Research Article
TextRank – Based Keyword Extraction for Constructing a Domain-Specific Dictionary
@INPROCEEDINGS{10.1007/978-3-031-48888-7_29, author={Sridevi Bonthu and Hema Sankar Sai Ganesh Babu Muddam and Koushik Varma Mudunuri and Abhinav Dayal and V. V. R. Maheswara Rao and Bharat Kumar Bolla}, title={TextRank -- Based Keyword Extraction for Constructing a Domain-Specific Dictionary}, proceedings={Cognitive Computing and Cyber Physical Systems. 4th EAI International Conference, IC4S 2023, Bhimavaram, Andhra Pradesh, India, August 4-6, 2023, Proceedings, Part I}, proceedings_a={IC4S}, year={2024}, month={1}, keywords={Extraction TextRank POS tagging Text mining domain-specific dictionary Natural Language Processing}, doi={10.1007/978-3-031-48888-7_29} }
- Sridevi Bonthu
Hema Sankar Sai Ganesh Babu Muddam
Koushik Varma Mudunuri
Abhinav Dayal
V. V. R. Maheswara Rao
Bharat Kumar Bolla
Year: 2024
TextRank – Based Keyword Extraction for Constructing a Domain-Specific Dictionary
IC4S
Springer
DOI: 10.1007/978-3-031-48888-7_29
Abstract
Extracting domain-related keywords from text documents is a crucial task in both Information Retrieval and Natural Language Processing (NLP).
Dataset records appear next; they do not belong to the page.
Simulation summary

antimony telluride (Sb2Te3) [#12] was studied in G₀W₀@r2SCAN (with r2SCAN's spin-orbit coupling added), where its computed lowest direct G₀W₀ quasiparticle gap including SOC equals 0.57 eV and its lowest direct bandgap relative to the fundamental bandgap (one-shot GW with spin-orbit interaction) equals 0.07 eV.
Within G₀W₀@r2SCAN (with r2SCAN's spin-orbit coupling added), Ag2MgSiTe4 [I-4] is found to have a computed lowest direct G₀W₀ quasiparticle gap including SOC of 1.80 eV and a lowest direct bandgap relative to the fundamental bandgap (one-shot GW with spin-orbit interaction) of 0.00 eV.
GeICl3 [#11] was studied in G₀W₀@r2SCAN (with r2SCAN's spin-orbit coupling added), where its computed lowest direct G₀W₀ quasiparticle gap including SOC equals 5.70 eV and its lowest direct bandgap relative to the fundamental bandgap (one-shot GW with spin-orbit interaction) equals 0.03 eV.
Within G₀W₀@r2SCAN (with r2SCAN's spin-orbit coupling added), SrSCl [Immm] is found to have a computed lowest direct G₀W₀ quasiparticle gap including SOC of 4.69 eV and a lowest direct bandgap relative to the fundamental bandgap (one-shot GW with spin-orbit interaction) of 0.28 eV.
Within G₀W₀@r2SCAN (with r2SCAN's spin-orbit coupling added), Ba3Zn5In2O11 [#216] is found to have a computed lowest direct G₀W₀ quasiparticle gap including SOC of 3.82 eV and a lowest direct bandgap relative to the fundamental bandgap (one-shot GW with spin-orbit interaction) of 0.00 eV.
Na2O2·8H2O [C2/c] was studied in G₀W₀@r2SCAN, where its computed lowest direct G₀W₀ quasiparticle gap including SOC equals 7.41 eV and its lowest direct bandgap relative to the fundamental bandgap (one-shot GW with spin-orbit interaction) equals 0.01 eV.
BaBS3 [#1] was studied in G₀W₀@r2SCAN (with r2SCAN's spin-orbit coupling added), where its computed lowest direct G₀W₀ quasiparticle gap including SOC equals 3.21 eV and its lowest direct bandgap relative to the fundamental bandgap (one-shot GW with spin-orbit interaction) equals 0.03 eV.
SrCa2O3 [#164] was studied in G₀W₀@r2SCAN (with r2SCAN's spin-orbit coupling added), where its computed lowest direct G₀W₀ quasiparticle gap including SOC equals 6.32 eV and its lowest direct bandgap relative to the fundamental bandgap (one-shot GW with spin-orbit interaction) equals 0.33 eV.
Rb2AgNbSe4 [#70] was studied in G₀W₀@r2SCAN (with r2SCAN's spin-orbit coupling added), where its computed lowest direct G₀W₀ quasiparticle gap including SOC equals 3.21 eV and its lowest direct bandgap relative to the fundamental bandgap (one-shot GW with spin-orbit interaction) equals 0.07 eV.
LaAsS [#62] was studied in G₀W₀@r2SCAN (with r2SCAN's spin-orbit coupling added), where its computed lowest direct G₀W₀ quasiparticle gap including SOC equals 0.73 eV and its lowest direct bandgap relative to the fundamental bandgap (one-shot GW with spin-orbit interaction) equals 0.04 eV.
Within G₀W₀@r2SCAN (with r2SCAN's spin-orbit coupling added), TlIn3Se4 [#97] is found to have a computed lowest direct G₀W₀ quasiparticle gap including SOC of 1.07 eV and a lowest direct bandgap relative to the fundamental bandgap (one-shot GW with spin-orbit interaction) of 0.00 eV.
Within G₀W₀@r2SCAN, magnesium boron nitride (Mg3BN3) [#123] is found to have a computed lowest direct G₀W₀ quasiparticle gap including SOC of 2.14 eV and a lowest direct bandgap relative to the fundamental bandgap (one-shot GW with spin-orbit interaction) of 0.23 eV.
Within G₀W₀@r2SCAN (with r2SCAN's spin-orbit coupling added), Ba2Sn3O8 [C2/m] is found to have a computed lowest direct G₀W₀ quasiparticle gap including SOC of 4.99 eV and a lowest direct bandgap relative to the fundamental bandgap (one-shot GW with spin-orbit interaction) of 0.56 eV.
BiIn2GaS6 [#11] was studied in G₀W₀@r2SCAN (with r2SCAN's spin-orbit coupling added), where its computed lowest direct G₀W₀ quasiparticle gap including SOC equals 2.65 eV and its lowest direct bandgap relative to the fundamental bandgap (one-shot GW with spin-orbit interaction) equals 0.06 eV.
Within G₀W₀@r2SCAN (with r2SCAN's spin-orbit coupling added), c-hafnium oxide is found to have a computed lowest direct G₀W₀ quasiparticle gap including SOC of 5.84 eV and a lowest direct bandgap relative to the fundamental bandgap (one-shot GW with spin-orbit interaction) of 0.00 eV.
MgAl2SiN4 [#7] was studied in G₀W₀@r2SCAN, where its computed lowest direct G₀W₀ quasiparticle gap including SOC equals 6.23 eV and its lowest direct bandgap relative to the fundamental bandgap (one-shot GW with spin-orbit interaction) equals 0.05 eV.
Zn3BeS4 [#160] was studied in G₀W₀@r2SCAN (with r2SCAN's spin-orbit coupling added), where its computed lowest direct G₀W₀ quasiparticle gap including SOC equals 4.22 eV and its lowest direct bandgap relative to the fundamental bandgap (one-shot GW with spin-orbit interaction) equals 0.00 eV.
Within G₀W₀@r2SCAN (with r2SCAN's spin-orbit coupling added), Pb2Ti3O8 [C2/m] is found to have a computed lowest direct G₀W₀ quasiparticle gap including SOC of 3.35 eV and a lowest direct bandgap relative to the fundamental bandgap (one-shot GW with spin-orbit interaction) of 0.21 eV.
Within G₀W₀@r2SCAN (with r2SCAN's spin-orbit coupling added), Ag2CdSiTe2Se2 [#5] is found to have a computed lowest direct G₀W₀ quasiparticle gap including SOC of 1.29 eV and a lowest direct bandgap relative to the fundamental bandgap (one-shot GW with spin-orbit interaction) of 0.00 eV.
Within G₀W₀@r2SCAN (with r2SCAN's spin-orbit coupling added), In2GeSe [#122] is found to have a computed lowest direct G₀W₀ quasiparticle gap including SOC of 0.32 eV and a lowest direct bandgap relative to the fundamental bandgap (one-shot GW with spin-orbit interaction) of 0.00 eV.
Within G₀W₀@r2SCAN (with r2SCAN's spin-orbit coupling added), ZrSnO4 [#13] is found to have a computed lowest direct G₀W₀ quasiparticle gap including SOC of 5.80 eV and a lowest direct bandgap relative to the fundamental bandgap (one-shot GW with spin-orbit interaction) of 0.09 eV.
Within G₀W₀@r2SCAN (with r2SCAN's spin-orbit coupling added), NaLiZnTe2 [#156] is found to have a computed lowest direct G₀W₀ quasiparticle gap including SOC of 2.18 eV and a lowest direct bandgap relative to the fundamental bandgap (one-shot GW with spin-orbit interaction) of 0.00 eV.
Within G₀W₀@r2SCAN (with r2SCAN's spin-orbit coupling added), Sb4Se3S3 [#11] is found to have a computed lowest direct G₀W₀ quasiparticle gap including SOC of 1.66 eV and a lowest direct bandgap relative to the fundamental bandgap (one-shot GW with spin-orbit interaction) of 0.12 eV.
P4S6 [P21/c] was studied in G₀W₀@r2SCAN, where its computed lowest direct G₀W₀ quasiparticle gap including SOC equals 3.74 eV and its lowest direct bandgap relative to the fundamental bandgap (one-shot GW with spin-orbit interaction) equals 0.12 eV.
CuAu-ordered GaAlAs2 [#115] was studied in G₀W₀@r2SCAN (with r2SCAN's spin-orbit coupling added), where its computed lowest direct G₀W₀ quasiparticle gap including SOC equals 2.11 eV and its lowest direct bandgap relative to the fundamental bandgap (one-shot GW with spin-orbit interaction) equals 0.08 eV.
2H-silver indium oxide [#194] was studied in G₀W₀@r2SCAN (with r2SCAN's spin-orbit coupling added), where its computed lowest direct G₀W₀ quasiparticle gap including SOC equals 2.67 eV and its lowest direct bandgap relative to the fundamental bandgap (one-shot GW with spin-orbit interaction) equals 0.91 eV.
Cd4BeTe5 [#82] was studied in G₀W₀@r2SCAN (with r2SCAN's spin-orbit coupling added), where its computed lowest direct G₀W₀ quasiparticle gap including SOC equals 1.96 eV and its lowest direct bandgap relative to the fundamental bandgap (one-shot GW with spin-orbit interaction) equals 0.00 eV.
BiGa2Se4 [P4/nnc] was studied in G₀W₀@r2SCAN (with r2SCAN's spin-orbit coupling added), where its computed lowest direct G₀W₀ quasiparticle gap including SOC equals 2.54 eV and its lowest direct bandgap relative to the fundamental bandgap (one-shot GW with spin-orbit interaction) equals 0.14 eV.
HfSn2O6 [#58] was studied in G₀W₀@r2SCAN (with r2SCAN's spin-orbit coupling added), where its computed lowest direct G₀W₀ quasiparticle gap including SOC equals 4.22 eV and its lowest direct bandgap relative to the fundamental bandgap (one-shot GW with spin-orbit interaction) equals 0.00 eV.
CdAlSbS [#29] was studied in G₀W₀@r2SCAN (with r2SCAN's spin-orbit coupling added), where its computed lowest direct G₀W₀ quasiparticle gap including SOC equals 2.04 eV and its lowest direct bandgap relative to the fundamental bandgap (one-shot GW with spin-orbit interaction) equals 0.00 eV.
Within G₀W₀@r2SCAN (with r2SCAN's spin-orbit coupling added), Hg2CdS3 [Cc] is found to have a computed lowest direct G₀W₀ quasiparticle gap including SOC of 0.80 eV and a lowest direct bandgap relative to the fundamental bandgap (one-shot GW with spin-orbit interaction) of 0.00 eV.
α-SnS [Pnma] was studied in G₀W₀@r2SCAN (with r2SCAN's spin-orbit coupling added), where its computed lowest direct G₀W₀ quasiparticle gap including SOC equals 1.67 eV and its lowest direct bandgap relative to the fundamental bandgap (one-shot GW with spin-orbit interaction) equals 0.31 eV.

This paper presents an approach that combines the TextRank algorithm with various NLP techniques to effectively identify domain-specific keywords. Our method utilizes the power of unsupervised graph-based ranking algorithms and the semantic understanding of NLP models to extract key terms that are highly relevant to a specific domain. The work is carried out on an arXiv research abstract dataset. This work preprocesses the input text to capture linguistic features, extracts the keywords using TextRank and POS filtering approaches, extracts the definitions and finally evaluates the performance. The performance of the extracted keywords is done with the help of manually annotated labels. The proposed method has obtained 83% accuracy. The proposed approach is flexible and adaptable to different domains, as it can be trained on domain-specific data to further improve its performance.